Subtraction.com

All Feeded Up

Here’s a confession: I’m a terrible blog friend.

Over the past few years, I’ve been fortunate enough to have met scores of really interesting people thanks to my work with my old company, my new position at NYTimes.com, and Subtraction.com — people inside and outside of these companies, nearby in New York and spread out all over the world. Lots of them have become good friends, and many maintain superb blogs and sites of their own; they’re the kinds of sites that I enjoy immensely, that in many instances I aspire to match with my own, and that I readily recommend to others.

When it comes to actually keeping up with them, though, I fall down on the job. I’m terrible at knowing what people are up to, even though they’re writing about it publicly and, for the more famous of my friends, even though their exploits are often guaranteed an echo effect throughout the blogosphere. On more occasions than I’d like to admit, I’m simply behind the curve.

So Many Blog Posts, So Little Time

The problem is there’s so much great, engrossing net activity and blogging going on, and I have so little free time. When I do find myself with a spare moment, I’m struggling just to keep this blog up-to-date, leaving me very little time to just surf. The net effect is that I just can’t keep up with what everyone’s saying, except in fits and spurts. So, when talking to folks whom I consider to be good friends, I’m perpetually embarrassed by my shallow knowledge of exactly what they’ve been up to.
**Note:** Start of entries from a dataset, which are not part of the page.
{"formula": "Ta-W-Cr compound TaWCr2", "sg": "No. 225", "xc": "HSEsol", "computed band gap [eV]": 0.0}
{"formula": "RbSiH2", "sg": "No. 5", "case": "(100) biaxial strain, ε = +2%", "xc": "r²SCAN", "computed band gap [eV]": 2.5}
{"formula": "hafnium niobium copper silicide (HfNbCu2Si4)", "sg": "No. 99", "case": "keeping the TiNbCu2Si4 lattice", "xc": "r²SCAN+SOC", "computed band gap [eV]": 0.0}
{"formula": "Cd2HgS2Te", "sg": "No. 44", "case": "+3% (010) biaxial strain, out-of-plane dimension fixed", "xc": "r²SCAN", "computed band gap [eV]": 0.4}
{"formula": "strontium calcium zinc nitride (SrCaZnN2)", "sg": "No. 107", "xc": "N12-SX", "computed band gap [eV]": 1.8}
{"formula": "Mg-Ti-Ir-Al compound MgTiIrAl", "sg": "No. 216", "case": "(001) biaxial strain, ε = +0.8%", "xc": "SCAN", "computed band gap [eV]": 1.1}
{"formula": "Hf-Sc-Co compound HfSc3Co2", "sg": "No. 42", "xc": "LDA", "computed band gap [eV]": 0.0}
{"formula": "CdBiS2Br", "sg": "No. 12", "xc": "r²SCAN+D4", "computed band gap [eV]": 2.2}
{"formula": "cubic CsK2Sb", "case": "-3% (001) biaxial strain, out-of-plane dimension fixed", "observed": "unstrained CsK2Sb (Fm-3m): band gap = 1.0 eV", "xc": "BEEF-vdW", "computed band gap [eV]": 1.0}
{"formula": "ZnGa2Se4", "sg": "P-42m", "observed": "ZnGa2Se4 (phase not stated): band gap = 2.2 eV (298 K, approximate)", "xc": "HSE06", "computed band gap [eV]": 2.1}
{"formula": "2H-NbS2", "case": "(0001) biaxial strain, ε = -2.4%", "observed": "unstrained NbS2 (P63/mmc): band gap = 0 eV (a metal, no gap)", "xc": "rVV10", "computed band gap [eV]": 0.0}
{"formula": "TlSrSCl", "sg": "No. 160", "case": "keeping the KSrSCl lattice", "xc": "RS-DDH", "computed band gap [eV]": 3.6}
{"formula": "Cu2ZnSiO4", "sg": "I-4", "xc": "HSEsol", "remark": "doubtful", "computed band gap [eV]": 1.2}
{"formula": "ordered HgS0.25Se0.75", "sg": "No. 156", "case": "keeping the Cd4SSe3 lattice", "xc": "HSE06", "computed band gap [eV]": 0.0}
{"formula": "barium hafnium sulfide (BaHfS3)", "sg": "No. 12", "xc": "HSE06", "computed band gap [eV]": 1.3}
{"formula": "Ti-Pt-Al compound TiPtAl", "sg": "No. 194", "case": "+2.4% uniaxial strain parallel to [11-20]", "xc": "HSE06", "computed band gap [eV]": 0.0}
{"formula": "Sr4As2N", "sg": "No. 139", "case": "keeping the Sr4Au2N lattice", "xc": "optB88-vdW", "computed band gap [eV]": 0.0}
{"formula": "Hf-Zr-Au-Sn compound HfZr5AuSn", "sg": "No. 25", "xc": "r²SCAN+SOC", "computed band gap [eV]": 0.0}
{"formula": "Ta-Ru-Co-Mg compound TaRuCoMg", "sg": "No. 216", "case": "keeping the TaRuCoZn lattice", "xc": "HISS", "computed band gap [eV]": 0.0}
{"formula": "zinc nickel oxide (ZnNiO2)", "sg": "No. 47", "xc": "DD-r²SCANH", "computed band gap [eV]": 2.8}
{"formula": "CdHgZn6Se8", "sg": "P3m1", "case": "on the lattice of CdHgZn6S8", "xc": "DD-r²SCANH", "computed band gap [eV]": 1.9}
{"formula": "AgIn2SbS2", "sg": "No. 119", "xc": "TASK", "computed band gap [eV]": 0.4}
{"formula": "BiSbSeTe2", "sg": "C2/m", "xc": "HSE06+D3(BJ)", "computed band gap [eV]": 0.2}
{"formula": "barium lanthanum ruthenium oxide (Ba2LaRuO6)", "sg": "No. 148", "xc": "vdW-DF-cx+U", "remark": "not the ground state; doubtful: the gap is so narrow that the bands may be crossed or inverted", "computed band gap [eV]": 0.1}
{"formula": "In4AsP2Te", "sg": "No. 65", "xc": "r²SCAN+SOC", "computed band gap [eV]": 0.0}
{"formula": "Cs3VO2S2", "sg": "Imm2", "xc": "PBE0-1/3", "computed band gap [eV]": 4.7}
{"formula": "yttrium indium nitride (Y3InN)", "sg": "No. 221", "case": "keeping the Sc3InN lattice", "xc": "rMS-RPBEl", "computed band gap [eV]": 0.0}
{"formula": "Zn4OTe3", "sg": "No. 215", "case": "(001) biaxial strain, ε = +3%", "xc": "HSE06", "remark": "doubtful", "computed band gap [eV]": 0.4}
{"formula": "barium silver antimonide (Ba2AgSb)", "sg": "No. 160", "xc": "HSE06", "computed band gap [eV]": 0.9}
{"formula": "thallium bismuth sulfide (TlBiS2)", "sg": "No. 166", "observed": "band gap = 0.4 eV", "xc": "rev-vdW-DF2", "computed band gap [eV]": 0.4}
{"formula": "platinum cobalt oxide (PtCoO2)", "sg": "No. 166", "case": "+2.4% (0001) biaxial strain, out-of-plane dimension fixed", "observed": "unstrained PtCoO2 (delafossite 3R, R-3m): band gap = 0 eV (metallic, no gap)", "xc": "HSE06", "computed band gap [eV]": 0.0}
{"formula": "ordered Zr0.25Ti0.75Ag", "sg": "No. 99", "xc": "HSE06", "computed band gap [eV]": 0.0}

Short of acquiring some miraculous new facility for speed reading, the only realistic solution to my problem is good ol’ RSS feeds. It’s generally acknowledged as the most efficient way to plow through a huge number of posts in rapid succession.

I use NetNewsWire as my feed aggregator of choice, and I like it a lot. But as an intended solution, it presents a problem of its own: I’ve collected so damn many RSS feeds that, when I sit down in front of the application, it’s almost as difficult a challenge as having no feed reader whatsoever. With dozens and dozens of subscriptions, each filled with dozens of unread posts, I often don’t even know where to start.
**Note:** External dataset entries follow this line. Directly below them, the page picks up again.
Computed values

Task: estimate the rev-vdW-DF2 result for the band of the scissor of OH2 bonded to Ga (the lower in wavenumber of 2 such; 2 modes per cell) on (3 OH + H2O)/GaN(0001) with one adsorbate atop every surface Ga (1.0 nm² supercell) (remark: not checked against measurements; the slab has an unscreened polarization field).
Answer: IIR per cell (E ⊥ surface) 15 km/mol

Task: estimate the PBEsol result for the band of the bend of OH bonded to Si (mixed with the Si-O stretch of OH bonded to Si; motion of the slab's own bonds; one mode per cell) at the reacting site before the step O-H* + SiMe3(OEt) → O-SiMe3* + EtOH on a-SiO2 surface at a coverage of 4.1 OH/nm² (1.5 nm² supercell) (remark: not checked against measurements; one small patch, and a learned potential made the glass; less sure, as it couples to atoms that were held).
Answer: IIR per cell (E ⊥ surface) 67 km/mol

Q: What does rev-vdW-DF2 give for the band of the symmetric C-H stretch of CH3 bonded to O (3 modes per cell) at the reacting site after the step O-H* + Hf(OMe)4 → O-Hf(OMe)3* + MeOH on hydroxylated monoclinic HfO2(-111) slab carrying 2.3 bridging and 2.3 terminal OH groups per square nanometer (1.3 nm² supercell) (remark: not checked against measurements; the product may have lower forms)?
A: The IIR per cell (E ⊥ surface) is 120 km/mol.

Task: estimate the rev-vdW-DF2 result for the band of the Si-H stretch of SiH bonded to three Si (3 modes per cell) at the reacting site before the step N-H* + HfCl4 → N-HfCl3* + HCl on silicon (100)-(2×1) surface with one NH2 group and one hydrogen atom per dimer and the groups lined up on one side of the row (1.2 nm² supercell) (remark: not checked against measurements).
Answer: IIR per cell (E ⊥ surface) 64 km/mol

Q: What does PBEsol give for the band of the O-H stretch of hydrogen-bonded OH bonded to two Al (one mode per cell) at the reacting site after the step O-H* + SiCl4 → O-SiCl3* + HCl on hydroxyl-covered (0001) face of alpha-Al2O3 with 15.3 bridged OH groups/nm² (1.4 nm² supercell) (remark: not checked against measurements; the product may have lower forms; rough, from few k-points)?
A: The IIR per cell (in-plane, x + y) is 190 km/mol.

Q: What does PBEsol give for the band of the symmetric N-H stretch of hydrogen-bonded NH2 bonded to Al (one mode per cell) at the reacting site after the step N-H* + Hf(NMe2)4 → N-Hf(NMe2)3* + HNMe2 on AlN(10-10), with one NH2 on each top Al and one H on each top N (0.9 nm² cell) (remark: not checked against measurements; the product may have lower forms; rough, from few k-points)?
A: The IIR per cell (in-plane, x + y) is 300 km/mol.

Task: estimate the PBEsol result for the band of the bend of SiH bonded to three C (2 modes per cell) at the reacting site before the step H* + H* → H2(g) (at an atom of a step's edge and the lower terrace's nearest (C-H and Si-H); with very narrow terraces) on bilayer-stepped, H-terminated 4H-SiC(0001) (2.6 nm² supercell) (remark: not checked against measurements; less sure, as it couples to atoms that were held; rough, from few k-points).
Answer: IIR per cell (in-plane, x + y) 750 km/mol

Q: What does r2SCAN+rVV10 give for the band of the symmetric C-H stretch of CH3 bonded to C (3 modes per cell) at the reacting site after the step Ge-H* + Hf(NEtMe)4 → Ge-Hf(NEtMe)3* + HNEtMe on H/Ge(100)-(2×1) at 1 ML coverage (one H on each dimerized Ge) (1.3 nm² supercell) (remark: not checked against measurements; this method's intensities are noisy on Si and Ge, and weak ones by twofold or more; the product may have lower forms)?
A: The IIR per cell (E ⊥ surface) is 59 km/mol.

Q: What does rev-vdW-DF2 give for the band of the Hf-N stretch of N bonded to two C and Hf (mixed with the torsion of CH3 bonded to N; one mode per cell) at the reacting site after the step N-H* + HfCp(NMe2)3 → N-Hf(C5H5)(NMe2)2* + HNMe2 on β-Si3N4(0001) (NH2: 6.0 nm⁻², NH: 6.0 nm⁻²) (1.5 nm² supercell) (remark: not checked against measurements; the product may have lower forms; less sure, as it couples to atoms that were held)?
A: The IIR per cell (E ⊥ surface) is 0.2 km/mol.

In the past, friends have advised me to just narrow my list down to a manageable number of essential subscriptions — a bare few that I can consume easily, day in and day out. But every time I try to do that, I find that I can’t really bear to get rid of most of these feeds. They all seem essential, and I’m loathe to give any of them up. Of course, I understand the corollary of that reluctance: refusing to part with most of these feeds means I’ll probably continue to benefit from very few of them.
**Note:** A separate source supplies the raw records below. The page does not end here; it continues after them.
Formula	Symmetry	Case	Theory	Remark	Result
dissociation of Al(N(CH₃)₂)2(Me-amd)* into Al(N(CH₃)₂)2* and Me-amd* on Al/Rh-terminated RhAl(110)	-	Me-amd: N,N'-dimethylacetamidinate	harmonic transition-state theory on r2SCAN+rVV10//rev-vdW-DF2	the same calculation in rev-vdW-DF2 missed its lab check on barriers; the barrier may be far too high, as the path may not begin at the reactant's lowest pose	log10 of the forward rate constant in s⁻¹ at 200 °C 9.3; log10 of the forward rate constant in s⁻¹ at 300 °C 10.1; log10 of the forward rate constant in s⁻¹ at 400 °C 10.7; 300 °C reverse rate constant per site at unit coverages, log10(k/s⁻¹) 8.2; log10 of the fraction of gas-phase collisions with the surface that lead to reaction at 300 °C 0.0
α-cristobalite SiO2(101) with 4.9 single silanols per nm²	-	C atom (bonded to 2 H, C and Al; C-C 1.54 Å, C-Al 2.00 Å; one of 2 alike) of intact adsorbed Al(iBu)3, coverage 0.61 per nm²	r2SCAN+rVV10	-	shortest C–H bond length 1.10 Å; maximum C–H bond length 1.11 Å; vertical distance above the highest heavy atom of the adsorbate-free surface 1.7 Å
gaseous Lu(OH)⁺	-	doublet, cation of: hydroxolutetium	ωB97X-D3(BJ)	-	energy of zero-point vibrations 0.349 eV
amorphous Si3N4 with 4.3 NH2 and 4.3 NH per nm²	-	reaction [C6H5S]* + MoCl5 → Cl* + [C6H5S]MoCl4 at a full inhibitor layer of benzenethiol (bound by PhSH + NH2* → C6H5S* + NH3; 3.4 per nm²), 1.16 nm² cell	r2SCAN+rVV10	not checked against measurements; from a constrained structure, not a true saddle; its edge-sharing tetrahedra may be unusually reactive; one patch of a glass that a learned potential made; the slab has a lower form	transition-state level, with the zero of energy at the separated reactants 0.79 eV; activation energy from the adsorbed state 1.38 eV
amorphous In-Ga-Zn-O (In:Ga:Zn = 10:1:1)	-	O atom (bonded to 4 In; 3.43 Å from the defect) at an O vacancy (charge +2; the missing O was bonded to 3 In and 1 Zn; nearest metals Zn at 2.3 Å, In at 2.3 Å, In at 2.4 Å, In at 2.7 Å and Zn at 3.1 Å)	r2SCAN	not checked against measurements; a learned potential made the glass; without the cell's charged background, about 0.2 eV higher per unit of positive charge; with the core hole its sign may differ	initial-state contribution to the O 1s binding energy shift from the average over O atoms in the defect-free film 0.44 eV; defect-induced initial-state shift in the O 1s binding energy of the same atom 0.23 eV
amorphous In-Ga-Zn-O (In:Ga:Zn = 2:1:2)	-	O atom (neighbours Ga at 1.88 Å (which has 5 O), Zn at 1.99 Å (4 O), In at 2.09 Å (5 O)), non-defective cell, melt-quench realization 1, spectrum broadened by 1 eV, photon energies calibrated using the experimental ZnO peak	LAK with a full core hole on r2SCAN geometries	not checked against measurements; a learned potential made the glass	O K-edge XAS peak cross-section (1st of 3 peaks) 0.85 Mb; σ_abs at O K-edge peak 2 of 3 0.93 Mb; photoabsorption cross-section σ at the 3rd of 3 O K-edge peaks 0.53 Mb
AlAs	-	Si-for-As substitution, defects of charge -1 at 1×10²⁰ cm⁻³, 300 K, single-mode relaxation time approximation, no scattering by free electrons or holes	HSE06 (partly with r2SCAN force constants) + T-matrix and Boltzmann transport	the same calculation in r2SCAN missed its lab check on dopants that give free carriers; the defect's scattering is probably a little low	phonon frequency at 50% thermal conductivity accumulation 2.1 THz; phonon mean free path Λ corresponding to a normalized cumulative thermal conductivity of 50% 300 nm
AlN	-	H–vacancy defect pair (Hᵢ–v_N), charge -1, spin 1/2, about C1 symmetry, nucleus: N with 4 Al at 1.87 to 1.90 Å, 1.9 Å from the atom with the most spin	HSE06	-	nitrogen-14 hyperfine interaction tensor eigenvalue closest to zero 23.1 MHz; nitrogen-14 hyperfine interaction tensor eigenvalue with the middle absolute value 23.4 MHz; principal ¹⁴N hyperfine coupling constant of largest magnitude 30.9 MHz; core spin-polarisation contribution to the ¹⁴N Fermi contact term -2.00 MHz
surface reaction MoNI(ads) → MoI(ads) + N(ads) on the Mo/N termination of β-Mo₂N(001)	-	-	harmonic transition-state theory on optB88-vdW//rev-vdW-DF2	the same calculation in rev-vdW-DF2 missed its lab check on barriers; the barrier may be far too high, as the path may not begin at the reactant's lowest pose	log10 of the forward rate constant in s⁻¹ at 200 °C 0.1; log10 of the forward rate constant in s⁻¹ at 300 °C 2.4; log10 of the forward rate constant in s⁻¹ at 400 °C 3.9; 300 °C reverse rate constant per site at unit coverages, log10(k/s⁻¹) 6.5
gamma-TiAl	P4/mmm	r2SCAN structure	r2SCAN + Boltzmann transport with a constant relaxation time	this method missed its lab check on Hall coefficients for a constant mean free path; a component's sign depends on the scattering that is assumed	weak-field ordinary Hall coefficient at 295 K with the magnetic field along the a axis -1.18 ×10⁻¹⁰ m³/C; RH (ordinary, B → 0, B ∥ c, T = 295 K, negative if electron-like) -0.509 ×10⁻¹⁰ m³/C; ordinary Hall coefficient R0 in the weak-field limit at 295 K, averaged over directions (negative for electron-like carriers) -0.954 ×10⁻¹⁰ m³/C
NiSi₂	Fm-3m, No. 225	random substitution of silicon by nickel, 5.8 defects per 100 lattice sites, i.e. 9% of the Si sublattice	r2SCAN on PBEsol geometries	-	density of states at the Fermi level 0.26 states/(eV atom)
CH₃CH₂CH₃(ads) → CH₃CHCH₃(ads) + H(ads) on tetragonal MoSi₂(110) (Mo/Si termination)	-	-	r2SCAN+rVV10//rev-vdW-DF2	not checked against measurements	reaction energy at infinite separation of the adsorbed species 0.49 eV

Keeping Up with the Joneses, Etc.

That’s the analytical perspective. Emotionally, however, I feel as if severing a link to an RSS feed is tantamount to entirely giving up on a blog; with so many other potential distractions out there, the chances of me returning in a timely manner are miniscule. I’ll miss out on the great, meaty content, of course, but more importantly, the next time I talk to the site’s author, I’ll find myself rudely clueless about their recent developments, too.

That’s probably what irks me most of all… giving the impression that I’m just not interested in what these people, my friends, are doing. That’s certainly not the case. So I somewhat vainly endeavor to keep tabs on all of them, continually frustrated by the fact that RSS, on its own, just isn’t a sufficient solution for the more efficient consumption of the level of content someone in my position is faced with daily. I need a better option. Or… can everyone just stop posting for a while until I can read everything you’ve written so far?